Requirement >>
Print the data exactly as it appears, keeping every word.

Stored data >>
Calculated properties

Task: estimate the MS1 result for the Pb2CdS3 (001) surface in Cmcm (8.7 Å slab) (remark: doubtful: it includes the strain energy of another functional's geometry).
Answer: surface energy 0.21 J/m2

Task: estimate the GGA-PBEsol result for the (10-10) surface of Ag5Al in P-62m (12.8 Å film).
Answer: surface energy 1.21 J/m2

First-principles data

PET-OMat-S (machine-learned potential) gives As3 Ga2 In2 P1 (Pm) (-2.4% equibiaxial strain in (001)) a cell volume per atom of 24.9 Å3/atom.
MACE-MPA-0 (machine-learned potential) predicts that Cd1 Hg1 S2 (P-4m2) (-2.25% equibiaxial strain in (001)) has a cell volume per atom of 26.4 Å3/atom.
EAM (force field) predicts that σ-Ta2Al (P42/mnm) (+1% uniaxial strain along [110]) has a cell volume per atom of 18.2 Å3/atom.
PET-OMat-S (machine-learned potential) predicts that HfWMoC2 (R3m) has a cell volume per atom of 12.7 Å3/atom.
DFT (PBE) gives PtCoPd (I4mm) a cell volume per atom of 14.1 Å3/atom.
PET-MAD-S 1.6 (machine-learned potential) predicts that Co4 Nb1 Ti1 (F-43m) (+3% equibiaxial strain in (110)) has a cell volume per atom of 12.6 Å3/atom.
MACE-MPA-0 (machine-learned potential) gives Al2 Ga1 Pt2 (P3m1) a cell volume per atom of 16.3 Å3/atom.
SevenNet-l3i5 (machine-learned potential) gives NbW (Pm-3m) a cell volume per atom of 17.1 Å3/atom.
MACE-MPA-0+D3(BJ) (machine-learned potential) gives Bi3 Sb1 Te6 (R3m) (+1% equibiaxial strain in (0001)) a cell volume per atom of 33.5 Å3/atom.
r2SCAN meta-GGA predicts that ScGaAl2P4 (P4/mmm) (+1% biaxial strain in the (001) plane) has a cell volume per atom of 17.3 Å3/atom.
DFT (PBE) gives auricupride (Cu3Au) a cell volume per atom of 13.5 Å3/atom. Experiment gives it a volume of 13.08 Å³/atom (diffraction).
r2SCAN meta-GGA gives Ta5WN3 (Cm) a cell volume per atom of 13.1 Å3/atom.
CHGNet 0.3.0 (machine-learned potential) gives AgInMo2O8 (I-4) (at 15 GPa) a cell volume per atom of 11.4 Å3/atom.
PET-OMAD-S+D3(BJ) (machine-learned potential) predicts that Zn3CdSn2O8 (Pm) (-1.2% uniaxial strain along [001]) has a cell volume per atom of 11.7 Å3/atom.
MACE-MPA-0 (machine-learned potential) predicts that TaMoN (P4/nmm) has a cell volume per atom of 12.2 Å3/atom. In the lab, it shows a volume of 12.34 Å³/atom (diffraction).
MACE-MPA-0 (machine-learned potential) gives Ga2 In3 Sb5 (R3m) (+0.75% equibiaxial strain in (0001)) a cell volume per atom of 33.9 Å3/atom.
r2SCAN meta-GGA gives B2 Si1 V5 (I4/mcm) ([110] axis strained uniaxially by +3%) a cell volume per atom of 11.3 Å3/atom. Measurements on unstrained B2 Si1 V5 (I4/mcm) find a volume of 11.38 Å³/atom (diffraction).
SevenNet-l3i5 (machine-learned potential) gives Ru2 Si1 (Pnma) a cell volume per atom of 13.3 Å3/atom.
DFT (PBEsol) gives zinc germanium dinitride (R-3m) a cell volume per atom of 9.5 Å3/atom. Experimentally, ZnGeN2 (Pna21) has a volume of 11.40 Å³/atom (diffraction).
SevenNet-l3i5 (machine-learned potential) predicts that TlBi (P4/mmm) (remark: doubtful: it relaxed to a cell whose proportions differ from the given one's by over 8%) has a cell volume per atom of 32.7 Å3/atom.
DFT (PBEsol) gives La1 N4 Y3 (Cmmm) (+1% equibiaxial strain in (001)) a cell volume per atom of 15.5 Å3/atom.
MACE-MPA-0 (machine-learned potential) gives Sc2PdIn (F-43m) a cell volume per atom of 19.5 Å3/atom.
DFT (PBE) predicts that Ni4 Sb12 Tb1 (Im-3) has a cell volume per atom of 23.7 Å3/atom.
PET-OMat-S (machine-learned potential) gives N4 V3 Zr1 (Cmmm) (remark: not the ground state) a cell volume per atom of 9.7 Å3/atom.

Exercise response >>
Calculated properties

Task: estimate the MS1 result for the Pb2CdS3 (001) surface in Cmcm (8.7 Å slab) (remark: doubtful: it includes the strain energy of another functional's geometry).
Answer: surface energy 0.21 J/m2

Task: estimate the GGA-PBEsol result for the (10-10) surface of Ag5Al in P-62m (12.8 Å film).
Answer: surface energy 1.21 J/m2

First-principles data

PET-OMat-S (machine-learned potential) gives As3 Ga2 In2 P1 (Pm) (-2.4% equibiaxial strain in (001)) a cell volume per atom of 24.9 Å3/atom.
MACE-MPA-0 (machine-learned potential) predicts that Cd1 Hg1 S2 (P-4m2) (-2.25% equibiaxial strain in (001)) has a cell volume per atom of 26.4 Å3/atom.
EAM (force field) predicts that σ-Ta2Al (P42/mnm) (+1% uniaxial strain along [110]) has a cell volume per atom of 18.2 Å3/atom.
PET-OMat-S (machine-learned potential) predicts that HfWMoC2 (R3m) has a cell volume per atom of 12.7 Å3/atom.
DFT (PBE) gives PtCoPd (I4mm) a cell volume per atom of 14.1 Å3/atom.
PET-MAD-S 1.6 (machine-learned potential) predicts that Co4 Nb1 Ti1 (F-43m) (+3% equibiaxial strain in (110)) has a cell volume per atom of 12.6 Å3/atom.
MACE-MPA-0 (machine-learned potential) gives Al2 Ga1 Pt2 (P3m1) a cell volume per atom of 16.3 Å3/atom.
SevenNet-l3i5 (machine-learned potential) gives NbW (Pm-3m) a cell volume per atom of 17.1 Å3/atom.
MACE-MPA-0+D3(BJ) (machine-learned potential) gives Bi3 Sb1 Te6 (R3m) (+1% equibiaxial strain in (0001)) a cell volume per atom of 33.5 Å3/atom.
r2SCAN meta-GGA predicts that ScGaAl2P4 (P4/mmm) (+1% biaxial strain in the (001) plane) has a cell volume per atom of 17.3 Å3/atom.
DFT (PBE) gives auricupride (Cu3Au) a cell volume per atom of 13.5 Å3/atom. Experiment gives it a volume of 13.08 Å³/atom (diffraction).
r2SCAN meta-GGA gives Ta5WN3 (Cm) a cell volume per atom of 13.1 Å3/atom.
CHGNet 0.3.0 (machine-learned potential) gives AgInMo2O8 (I-4) (at 15 GPa) a cell volume per atom of 11.4 Å3/atom.
PET-OMAD-S+D3(BJ) (machine-learned potential) predicts that Zn3CdSn2O8 (Pm) (-1.2% uniaxial strain along [001]) has a cell volume per atom of 11.7 Å3/atom.
MACE-MPA-0 (machine-learned potential) predicts that TaMoN (P4/nmm) has a cell volume per atom of 12.2 Å3/atom. In the lab, it shows a volume of 12.34 Å³/atom (diffraction).
MACE-MPA-0 (machine-learned potential) gives Ga2 In3 Sb5 (R3m) (+0.75% equibiaxial strain in (0001)) a cell volume per atom of 33.9 Å3/atom.
r2SCAN meta-GGA gives B2 Si1 V5 (I4/mcm) ([110] axis strained uniaxially by +3%) a cell volume per atom of 11.3 Å3/atom. Measurements on unstrained B2 Si1 V5 (I4/mcm) find a volume of 11.38 Å³/atom (diffraction).
SevenNet-l3i5 (machine-learned potential) gives Ru2 Si1 (Pnma) a cell volume per atom of 13.3 Å3/atom.
DFT (PBEsol) gives zinc germanium dinitride (R-3m) a cell volume per atom of 9.5 Å3/atom. Experimentally, ZnGeN2 (Pna21) has a volume of 11.40 Å³/atom (diffraction).
SevenNet-l3i5 (machine-learned potential) predicts that TlBi (P4/mmm) (remark: doubtful: it relaxed to a cell whose proportions differ from the given one's by over 8%) has a cell volume per atom of 32.7 Å3/atom.
DFT (PBEsol) gives La1 N4 Y3 (Cmmm) (+1% equibiaxial strain in (001)) a cell volume per atom of 15.5 Å3/atom.
MACE-MPA-0 (machine-learned potential) gives Sc2PdIn (F-43m) a cell volume per atom of 19.5 Å3/atom.
DFT (PBE) predicts that Ni4 Sb12 Tb1 (Im-3) has a cell volume per atom of 23.7 Å3/atom.
PET-OMat-S (machine-learned potential) gives N4 V3 Zr1 (Cmmm) (remark: not the ground state) a cell volume per atom of 9.7 Å3/atom.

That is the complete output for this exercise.